> _Requirement_
For each line below that holds the word "ordered", make a copy.

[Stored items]

━━━━

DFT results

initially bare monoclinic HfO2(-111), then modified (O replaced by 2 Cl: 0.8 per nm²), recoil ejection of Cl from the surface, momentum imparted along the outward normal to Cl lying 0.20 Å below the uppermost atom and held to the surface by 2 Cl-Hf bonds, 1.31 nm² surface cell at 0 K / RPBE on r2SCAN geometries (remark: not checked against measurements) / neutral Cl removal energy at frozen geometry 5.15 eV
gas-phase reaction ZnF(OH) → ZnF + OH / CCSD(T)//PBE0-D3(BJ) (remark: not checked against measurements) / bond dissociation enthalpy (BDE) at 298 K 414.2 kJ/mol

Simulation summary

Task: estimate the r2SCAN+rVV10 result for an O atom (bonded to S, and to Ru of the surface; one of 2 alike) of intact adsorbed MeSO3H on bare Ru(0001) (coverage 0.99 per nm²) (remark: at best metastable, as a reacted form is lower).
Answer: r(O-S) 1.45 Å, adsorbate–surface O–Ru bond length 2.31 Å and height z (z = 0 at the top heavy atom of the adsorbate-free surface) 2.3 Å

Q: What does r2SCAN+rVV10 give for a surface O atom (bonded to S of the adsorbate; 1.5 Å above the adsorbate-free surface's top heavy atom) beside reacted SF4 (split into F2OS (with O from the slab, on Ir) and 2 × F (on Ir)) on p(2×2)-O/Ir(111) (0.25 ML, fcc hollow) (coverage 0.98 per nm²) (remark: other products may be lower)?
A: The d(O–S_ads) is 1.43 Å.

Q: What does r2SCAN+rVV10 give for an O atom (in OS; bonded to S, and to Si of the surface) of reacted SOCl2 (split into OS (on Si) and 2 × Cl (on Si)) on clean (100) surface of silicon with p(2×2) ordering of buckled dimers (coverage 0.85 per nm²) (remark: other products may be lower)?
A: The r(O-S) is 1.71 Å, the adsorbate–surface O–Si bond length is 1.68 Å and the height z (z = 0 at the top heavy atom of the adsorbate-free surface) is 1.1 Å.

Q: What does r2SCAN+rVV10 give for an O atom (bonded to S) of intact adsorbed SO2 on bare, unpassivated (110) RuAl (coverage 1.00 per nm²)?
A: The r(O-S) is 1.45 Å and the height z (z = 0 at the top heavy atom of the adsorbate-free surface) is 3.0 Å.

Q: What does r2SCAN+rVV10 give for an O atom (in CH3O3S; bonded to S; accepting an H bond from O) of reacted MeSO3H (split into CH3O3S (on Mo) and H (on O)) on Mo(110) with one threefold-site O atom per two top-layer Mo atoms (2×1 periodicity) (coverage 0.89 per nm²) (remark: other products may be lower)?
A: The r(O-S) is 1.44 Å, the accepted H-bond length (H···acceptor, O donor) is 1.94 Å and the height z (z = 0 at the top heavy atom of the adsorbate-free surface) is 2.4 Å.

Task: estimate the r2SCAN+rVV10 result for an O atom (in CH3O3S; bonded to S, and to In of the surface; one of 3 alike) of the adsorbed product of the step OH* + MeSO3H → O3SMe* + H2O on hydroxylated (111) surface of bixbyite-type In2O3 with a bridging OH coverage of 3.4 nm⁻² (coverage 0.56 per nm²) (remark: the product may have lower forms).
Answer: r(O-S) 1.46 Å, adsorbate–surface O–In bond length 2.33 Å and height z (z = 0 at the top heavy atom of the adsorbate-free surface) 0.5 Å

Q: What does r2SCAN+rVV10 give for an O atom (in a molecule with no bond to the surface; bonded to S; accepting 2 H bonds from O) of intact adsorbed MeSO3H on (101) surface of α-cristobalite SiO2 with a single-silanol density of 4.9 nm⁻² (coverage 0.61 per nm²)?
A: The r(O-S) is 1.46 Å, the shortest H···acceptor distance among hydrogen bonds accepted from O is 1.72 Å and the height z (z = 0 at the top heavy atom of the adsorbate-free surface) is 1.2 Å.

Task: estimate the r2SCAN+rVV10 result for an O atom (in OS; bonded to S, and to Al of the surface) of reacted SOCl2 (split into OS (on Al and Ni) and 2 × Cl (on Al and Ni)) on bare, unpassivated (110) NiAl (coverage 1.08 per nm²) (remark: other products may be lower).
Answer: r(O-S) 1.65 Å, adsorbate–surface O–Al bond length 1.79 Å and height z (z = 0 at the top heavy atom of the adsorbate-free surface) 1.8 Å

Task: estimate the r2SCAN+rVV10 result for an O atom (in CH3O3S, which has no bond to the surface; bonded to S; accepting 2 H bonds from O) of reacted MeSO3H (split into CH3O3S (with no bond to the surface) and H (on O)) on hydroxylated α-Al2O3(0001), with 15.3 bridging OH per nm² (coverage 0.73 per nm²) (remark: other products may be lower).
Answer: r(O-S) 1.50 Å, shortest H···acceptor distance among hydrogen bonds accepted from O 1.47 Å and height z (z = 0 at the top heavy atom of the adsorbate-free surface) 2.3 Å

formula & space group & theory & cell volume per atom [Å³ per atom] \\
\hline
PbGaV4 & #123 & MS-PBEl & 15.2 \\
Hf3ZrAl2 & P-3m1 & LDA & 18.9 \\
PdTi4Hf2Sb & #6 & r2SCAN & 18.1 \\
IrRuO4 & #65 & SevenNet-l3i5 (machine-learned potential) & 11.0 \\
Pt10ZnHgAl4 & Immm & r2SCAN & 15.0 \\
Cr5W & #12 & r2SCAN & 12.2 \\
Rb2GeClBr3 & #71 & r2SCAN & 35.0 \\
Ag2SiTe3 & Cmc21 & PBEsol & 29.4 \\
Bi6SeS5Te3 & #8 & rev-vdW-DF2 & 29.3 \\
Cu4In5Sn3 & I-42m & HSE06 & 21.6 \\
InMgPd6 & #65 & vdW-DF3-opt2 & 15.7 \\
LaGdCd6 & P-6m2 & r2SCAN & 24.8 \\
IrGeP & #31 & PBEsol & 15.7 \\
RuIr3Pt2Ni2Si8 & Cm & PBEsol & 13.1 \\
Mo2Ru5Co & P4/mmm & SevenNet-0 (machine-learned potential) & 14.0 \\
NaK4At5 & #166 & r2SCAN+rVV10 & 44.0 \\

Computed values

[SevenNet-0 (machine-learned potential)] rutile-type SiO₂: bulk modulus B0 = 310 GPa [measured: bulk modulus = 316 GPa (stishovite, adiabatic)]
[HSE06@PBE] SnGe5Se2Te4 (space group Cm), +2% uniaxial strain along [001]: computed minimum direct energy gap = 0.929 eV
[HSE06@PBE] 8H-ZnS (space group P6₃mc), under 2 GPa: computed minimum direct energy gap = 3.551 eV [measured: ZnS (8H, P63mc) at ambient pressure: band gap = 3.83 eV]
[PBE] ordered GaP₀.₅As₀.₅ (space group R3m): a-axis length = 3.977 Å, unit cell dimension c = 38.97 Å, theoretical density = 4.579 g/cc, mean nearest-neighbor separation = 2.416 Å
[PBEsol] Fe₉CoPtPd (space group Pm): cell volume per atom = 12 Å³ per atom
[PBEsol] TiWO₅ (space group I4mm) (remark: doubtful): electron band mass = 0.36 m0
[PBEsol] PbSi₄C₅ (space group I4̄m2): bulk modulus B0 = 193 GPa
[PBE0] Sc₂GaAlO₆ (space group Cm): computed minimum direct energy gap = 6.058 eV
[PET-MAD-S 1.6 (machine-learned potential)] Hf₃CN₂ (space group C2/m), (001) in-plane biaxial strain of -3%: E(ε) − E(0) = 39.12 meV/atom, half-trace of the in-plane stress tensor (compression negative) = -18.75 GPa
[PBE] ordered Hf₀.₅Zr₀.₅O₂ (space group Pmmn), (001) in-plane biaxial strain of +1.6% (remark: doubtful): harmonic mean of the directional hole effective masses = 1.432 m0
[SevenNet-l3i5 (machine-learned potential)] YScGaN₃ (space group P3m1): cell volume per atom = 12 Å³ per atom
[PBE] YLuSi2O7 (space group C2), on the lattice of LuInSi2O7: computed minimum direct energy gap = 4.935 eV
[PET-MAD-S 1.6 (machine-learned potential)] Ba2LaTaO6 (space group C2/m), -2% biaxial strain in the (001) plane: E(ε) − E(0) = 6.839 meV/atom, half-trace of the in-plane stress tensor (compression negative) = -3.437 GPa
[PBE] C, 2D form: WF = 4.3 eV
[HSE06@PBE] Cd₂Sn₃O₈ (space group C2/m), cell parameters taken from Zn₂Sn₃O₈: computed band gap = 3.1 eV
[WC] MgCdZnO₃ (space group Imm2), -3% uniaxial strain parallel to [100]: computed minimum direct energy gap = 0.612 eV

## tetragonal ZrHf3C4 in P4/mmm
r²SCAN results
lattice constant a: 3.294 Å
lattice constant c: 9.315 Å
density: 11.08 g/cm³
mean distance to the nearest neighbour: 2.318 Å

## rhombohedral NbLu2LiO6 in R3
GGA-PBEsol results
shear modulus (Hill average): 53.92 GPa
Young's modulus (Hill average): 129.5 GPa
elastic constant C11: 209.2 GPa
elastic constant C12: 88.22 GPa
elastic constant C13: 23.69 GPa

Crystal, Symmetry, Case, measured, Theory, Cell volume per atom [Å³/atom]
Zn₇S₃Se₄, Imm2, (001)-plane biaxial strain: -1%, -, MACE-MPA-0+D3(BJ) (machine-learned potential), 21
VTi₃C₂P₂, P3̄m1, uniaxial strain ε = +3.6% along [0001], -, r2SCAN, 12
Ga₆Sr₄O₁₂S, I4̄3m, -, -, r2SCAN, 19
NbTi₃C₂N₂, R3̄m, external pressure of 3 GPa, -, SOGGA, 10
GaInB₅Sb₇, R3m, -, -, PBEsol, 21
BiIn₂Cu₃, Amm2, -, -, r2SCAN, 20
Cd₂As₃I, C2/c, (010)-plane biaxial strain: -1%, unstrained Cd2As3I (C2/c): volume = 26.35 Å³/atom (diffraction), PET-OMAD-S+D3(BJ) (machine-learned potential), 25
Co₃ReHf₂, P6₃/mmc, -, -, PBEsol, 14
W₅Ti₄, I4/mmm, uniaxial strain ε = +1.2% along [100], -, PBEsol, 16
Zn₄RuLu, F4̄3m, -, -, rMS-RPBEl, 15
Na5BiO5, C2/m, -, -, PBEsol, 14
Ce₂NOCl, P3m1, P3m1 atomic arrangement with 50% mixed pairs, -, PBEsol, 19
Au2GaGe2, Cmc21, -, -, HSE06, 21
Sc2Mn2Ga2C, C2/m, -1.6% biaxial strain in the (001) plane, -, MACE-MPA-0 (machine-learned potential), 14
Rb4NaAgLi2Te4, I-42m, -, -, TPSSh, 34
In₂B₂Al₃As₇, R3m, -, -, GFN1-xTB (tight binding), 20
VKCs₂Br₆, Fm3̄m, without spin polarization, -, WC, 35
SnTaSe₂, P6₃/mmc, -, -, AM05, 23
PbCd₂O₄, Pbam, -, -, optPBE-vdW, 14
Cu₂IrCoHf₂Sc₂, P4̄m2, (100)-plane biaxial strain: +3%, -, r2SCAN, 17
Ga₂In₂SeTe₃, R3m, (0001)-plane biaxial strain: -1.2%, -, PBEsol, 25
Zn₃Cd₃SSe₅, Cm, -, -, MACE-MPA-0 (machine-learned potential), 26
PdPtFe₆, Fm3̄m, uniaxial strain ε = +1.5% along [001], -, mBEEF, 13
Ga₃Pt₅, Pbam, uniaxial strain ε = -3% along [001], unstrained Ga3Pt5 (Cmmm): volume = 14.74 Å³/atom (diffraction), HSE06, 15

━━━━

> _Task result_
[PBE] ordered GaP₀.₅As₀.₅ (space group R3m): a-axis length = 3.977 Å, unit cell dimension c = 38.97 Å, theoretical density = 4.579 g/cc, mean nearest-neighbor separation = 2.416 Å
[PBE] ordered Hf₀.₅Zr₀.₅O₂ (space group Pmmn), (001) in-plane biaxial strain of +1.6% (remark: doubtful): harmonic mean of the directional hole effective masses = 1.432 m0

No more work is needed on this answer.